Due to her parent’s rigorous teaching and support, Elizabeth started her own private school at age sixteen. In her free time as a teacher, Peabody was tutored in Greek by nineteen-year-old Ralph Waldo Emerson.
The year she turned 30, Elizabeth Peabody helped Amos Bronston Alcott create and run the controversial Temple School in Boston.
In 1840, Peabody opened a bookstore and lending library, also in Boston. Her bookstore became a meeting place of the Transcendentalist Club. Elizabeth Peabody was the first woman to host a Transcendentalist Club meeting. Later that same year, Peabody began publishing books. She published a thousand copies of the antislavery book Emancipation, written by her mentor Dr. William Ellery Channing.
Reflecting on her bookstore, Peabody said,
“I came into contact with the world as never before.”
A year after opening her bookstore, Elizabeth Peabody became the second publisher of The Dial, a Transcendentalist magazine which ran from 1840 to 1844. Henry David Thoreau’s writing was first published in The Dial.
In 1849 she edited the literary journal Æsthetic Papers which only lasted for one issue but contained the first printing of Thoreau’s “Resistance to Civil Government.”

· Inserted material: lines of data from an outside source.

Computed values

* InAgS2 in R3m, no. 160, (10-11) face: r²SCAN γ_surf 0.2 J/m^2
* CaBaSi in P-62m, no. 189, (11-20) face: r²SCAN γ_surf 0.7 J/m^2
* Al2Mn6NbTi3 in P3m1, no. 156, (0001) face: r²SCAN γ_surf 2.4 J/m^2
* SnTi3 in Pm-3n, no. 223, (210) face: r²SCAN γ_surf 1.7 J/m^2
* HgNaAs in Pnma, no. 62, (210) face: r2SCAN+rVV10 γ_surf 0.5 J/m^2
* Fe3CoN4 in P-43m, no. 215, (221) face: r²SCAN γ_surf 1.5 J/m^2
* Mn5Nb4Li6H30 in Imm2, no. 44, (101) face: r²SCAN γ_surf 0.7 J/m^2
* V2Ti3N5 in P2/c, no. 13, (201) face: r²SCAN γ_surf 1.9 J/m^2
* Ru2MnTi in Fm-3m, no. 225, (111) face: r²SCAN γ_surf 2.8 J/m^2
* K16LiMgV8Mn6H48 in Fm-3m, (100) surface: r2SCAN+rVV10 γ_surf 0.6 J/m^2
* TiMnFeAl in F-43m, (100) surface: r²SCAN γ_surf 2.0 J/m^2
* Pd6NiCa in Fm-3m, no. 225, (331) face: r²SCAN γ_surf 1.4 J/m^2
* FeCaLiN2 in P3m1, no. 156, (10-10) face: r²SCAN (remark: may be polar) γ_surf 1.2 J/m^2
* CuAg3TeS in I213, no. 199, (310) face: r2SCAN+rVV10 (remark: perhaps lowered by a distortion) γ_surf 0.5 J/m^2
* BiCdNa2KO in Cmcm, no. 63, (130) face: r2SCAN+rVV10 γ_surf 0.4 J/m^2
* RuBiO4 in C2, no. 5, (110) face: r2SCAN+rVV10 γ_surf 0.8 J/m^2
* Rh2S3 in R-3c, no. 167, (11-26) face: r²SCAN γ_surf 1.1 J/m^2
* InNiPd2 in Fm-3m, no. 225, (331) face, no spin: PBEsol γ_surf 1.6 J/m^2
* ZnNi5 in P63/mcm, no. 193, (11-20) face: r²SCAN γ_surf 2.0 J/m^2
* S in R-3, no. 148, (3-1-21) face: r2SCAN+D4 γ_surf 0.2 J/m^2
* MgSb2S4 in C2/m, no. 12, (10-2) face: r2SCAN+rVV10 γ_surf 0.3 J/m^2
* K2GeH6 in Fm-3m, no. 225, (551) face: r²SCAN γ_surf 0.2 J/m^2
* Mn2C in Pbcn, no. 60, (110) face: r²SCAN γ_surf 2.0 J/m^2
* Hf3Se in Cmcm, (010) surface: r²SCAN γ_surf 1.4 J/m^2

DFT results

dissociative electron ionisation of an isolated PdOCl molecule giving neutral PdCl, O⁺ and 2 outgoing electrons by r2SCAN-D4//ωB97X-D3(BJ) (remark: not checked against measurements) → thermochemical threshold energy at 0 K 16.93 eV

Inspired by her own passion for education and Friedrich Froebel, a German educator who initiated the concept of guided play for children, Peabody opened the first American kindergarten in 1860. Peabody’s kindergarten was located on Pinckney Street on Boston’s Beacon Hill.

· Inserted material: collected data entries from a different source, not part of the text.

| crystal | space group | system | method | result |
|---|---|---|---|---|
| ordered Sn0.5Ge0.5 | No. 69 | +0.75% shear strain between [010] and [100] | PW91 | DOS within ~0.2 eV of E_F 0.403 states/eV per atom |
| Ge3Si3N8 | P-6 | -3% uniaxial strain along [11-20], other dimensions held | HSE06@PBE | computed lowest direct band-gap energy E_dir 5.037 eV |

DFT results

Formula	Space group	Case	Functional	Remark	Result
Nb<sub>2</sub>O<sub>5</sub>	Pmmn	(010) in-plane biaxial strain of +0.75%	DFT-r2SCAN	-	direction-averaged hole mass m<sub>h</sub> (harmonic mean) 2.125 m0; energy relative to the unstrained structure 0.947 meV atom⁻¹; mean biaxial stress (tension positive) 1.712 GPa
CaSnO<sub>2</sub>S	P4/mmm	under 3 GPa pressure	PET-OMat-S (machine-learned potential)	-	average volume per atom 16.5 A^3/atom
La<sub>3</sub>Ti<sub>2</sub>AlO<sub>9</sub>	P-3m1	shear strain of +4.5% between the [0001] and [11-20] directions	DFT-PBE	-	mean nearest-neighbour distance 2.071 Å; shortest Al–neighbor distance in the first coordination shell 1.857 Å; d<sub>max</sub> from Al to its first coordination shell 1.938 Å
HgCd<sub>3</sub>S<sub>4</sub>	P3m1	-	PBE+D3(BJ)	doubtful: it includes the strain energy of another functional's geometry	formation energy from the elements -0.58 eV atom⁻¹
WSSe	-	2D sheet, uniaxially strained in-plane by +3%, normal to a shortest lattice vector	GFN1-xTB (tight binding)	-	calculated bandgap 1.91 eV
trigonal In₂AlBi₃	P3m1, #156	-	DFT-PBEsol	-	density 6.811 g/cm^3; mean nearest-neighbour distance 2.827 Å; lattice parameter a 4.666 Å; c 11.43 Å; average distance from the Bi site to its 4 nearest neighbors 2.858 Å
K<sub>2</sub>TaVO<sub>6</sub>	Amm2	(001) in-plane biaxial strain of -2.25%	DFT-PBEsol	-	d<sub>max</sub> from K to its first coordination shell 2.828 Å; (001) out-of-plane strain 1.718 %
Sc<sub>3</sub>AlO<sub>6</sub>	R3	-	RPBE	without LO-TO splitting	highest phonon wavenumber at q = 0 (without LO–TO splitting) 636 cm^-1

Peabody first learned about Friedrich Froebel while attending a party in Boston in 1859. At the party, Peabody met Margarethe Schurz, the wife of a Wisconsin politician, and her daughter Agathe. Peabody remarked to Mrs. Schurz,
“‘that child of yours is a miracle—so child-like and unconscious, yet so wise and able, attracting and ruling the children, who seem nothing sort of enchanted.’ ‘No miracle, but only brought up in a kindergarten,’ said Mrs. Schurz. ‘A kindergarten! what is that?’ ‘A garden whose plants are human. Did you never hear of Froebel?’”
Throughout her life, Elizabeth Peabody worked to create interest in and fundraise for new schools. One school which was particularly important to her was Sarah Winnemucca’s school for Piutes children, native to present day Nevada.
By the time she was in her seventies, Elizabeth Palmer Peabody was a public figure. Newspapers reported when she fell into a snowbank and asked the people who helped her up if they knew about Sarah Winnemucca. Peabody was declared “The Grandmother of Boston.”
Peabody was a well-known Transcendentalist, alongside Henry David Thoreau, Ralph Waldo Emerson, Amos Bronson Alcott, and Margaret Fuller. Elizabeth Peabody spent years campaigning to establish Froebel’s kindergarten throughout the public school system. Today, the results of her effort are still in place. Some of Peabody’s most notable literary pieces include First Steps to the Study of History, and articles included in The Kindergarten Messenger. At age 89, Peabody’s life came to an end on January 3, 1894. She is buried in Sleepy Hollow Cemetery in Concord.